High levels of responsibility + low levels of control (and I’d also add autonomy) = burnout.
This formula blew my mind.
What was wrong with my previous job? Too much responsibility, not enough control over circumstances. Everything I did required layers of clearance, so autonomy felt inauthentic. And the moment I put out one fire, someone would alert me to another. By the time I left that position, I was the definition of burnt out.
This fall I’ve had several conversations with friends and family about work-life balance, and about what makes a sustainable career. Everyone’s looking for that magic formula--what job is going to make me feel useful and make me money, but also treat me with trust and respect (and let me work from home sometimes, let’s be honest)?
Some of it feels a little like hunting a unicorn. But what if the things we should be looking for in a job can be boiled down to something more simple?
If high levels of responsibility + low levels of control and autonomy = burnout, what adjustments to that formula might produce different results?
Let’s first break down what makes a less-than-ideal job.
BURNT OUT - HIGH RESPONSIBILITY, LOW AUTONOMY & CONTROL
You have a lot of things you’re responsible for, but you’re not in a position to make decisions about them. Or things are so chaotic that the work you do ends up being ineffective, or barely makes a dent. (And yet you’re responsible for success.) It’s no wonder this scenario is completely unsustainable. And even taking vacation doesn’t help--these are the jobs where work won’t leave you alone, or where if you do get a break, you get back to your desk and immediately find yourself drowning in everything that blew up while you were gone.
DISENGAGED - LOW RESPONSIBILITY, LOW AUTONOMY & CONTROL
When I say “low responsibility,” I don’t mean low in importance. But a low responsibility job is one where, often, you can leave work at work. You don’t have many or any people working under you. While it may inconvenience your team if you were to take a substantial amount of time off, someone else would pick up the slack, and the world would not end. The problem with this job isn’t the low level of responsibility--it’s the lack of autonomy and control. You don’t have a lot of responsibility, but you’re not granted any flexibility, either. You’re bound to an unyielding schedule or an unyielding corporate system. Maybe your boss is a micromanager, or your company infantilizes you by tracking your productivity such that you can barely take a bathroom break. What does this combo produce? A disengaged employee who feels little loyalty to the company or its mission. If you’re in a job like this, you might feel ready to bounce as soon as a better paycheck comes along, providing the rest of your life can accommodate the transition.

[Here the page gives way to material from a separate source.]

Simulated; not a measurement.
{"formula": "Ag7SbSe6", "space_group": "R3", "property": "band gap", "method": {"name": "HSE06, without phonons or spin–orbit coupling, but for the values that name the coupling", "program": "dft", "known_error": "In our tests HSE06 closed several narrow gaps, of up to 0.3 eV, and an optical one of 0.75 eV. A zero can also be false where the real crystal has a lower symmetry."}, "notes": ["The calculation keeps the crystal's symmetry, so it could miss a gap that needs orbitals or charges to order, or atoms to pair.", "The remaining notes are on the crystal's structure and ground state.", "r²SCAN puts Cu's and Ag's filled d levels too high, so such a compound's gap is typically 0.6 to 1.1 eV too narrow, and can close."], "values": {"band_gap_eV": 0.0, "band_gap_with_spin_orbit_eV": 0.0}, "structure": {"cell": {"a": 7.367, "c": 20.168}, "sites": [["Ag", "3a", 0, 0, 0], ["Ag", "9b", 0.0027, 0.2387, 0.8851], ["Ag", "9b", 0.1019, 0.6718, 0.1258], ["Sb", "3a", 0, 0, 0.6697], ["Se", "9b", 0.0016, 0.6047, 0.9267], ["Se", "9b", 0.0636, 0.3306, 0.7478]], "relaxed_in": "r²SCAN", "starting_structure": "a calculated one from the Alexandria database"}, "ground_state": {"method": "r²SCAN", "program": "dft", "energy_above_hull_meV_per_atom": 57, "band_gap_eV": 0.0, "band_gap_with_spin_orbit_eV": 0.0, "magnetic_order": "none"}, "notes_on_the_results": {"notes": ["The valence and conduction bands overlap, by at least 0.28 eV.", "When HSE06 is made self-consistent with spin–orbit coupling, any gap is still under 0.05 eV."]}, "run_times": {"this_property": ["HSE06 single point with band energies (14 atoms, 4×4×4 k-mesh, bands at 3 k-points): 83 s on 16 vCPUs (AMD EPYC).", "HSE06 single point (14 atoms, 4×4×4 k-mesh): 41 s on 16 vCPUs (AMD EPYC).", "HSE06+SOC single point with band energies (14 atoms, 4×4×4 k-mesh, bands at 1 k-point): 4.8 min on 32 vCPUs (AMD EPYC).", "Together these used 3.1 vCPU-hours."]}}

When I think about “low autonomy & control,” I also think about Anne Helen Petersen’s writing about burnout, and the link she makes between burnout and precarity. Precarity, Petersen writes, is “operating with the knowledge that one big life gust (a car accident, a serious illness, a house fire, a lost job) could send you spiraling toward bankruptcy or eviction. It’s living with massive amounts of debt and not knowing how you’ll service that debt if your income stream fails. It’s not having family members in [a] financial position to support you. It’s basically operating without a safety net. Burnout is the feeling that you’ve hit the wall exhaustion-wise, but then have to scale the wall and just keep going.”
Whether your job is high- or low-responsibility, a job that keeps you in a precarious state where you don’t have control over your circumstances will almost always lead to either disengagement or burnout (or one and then the other).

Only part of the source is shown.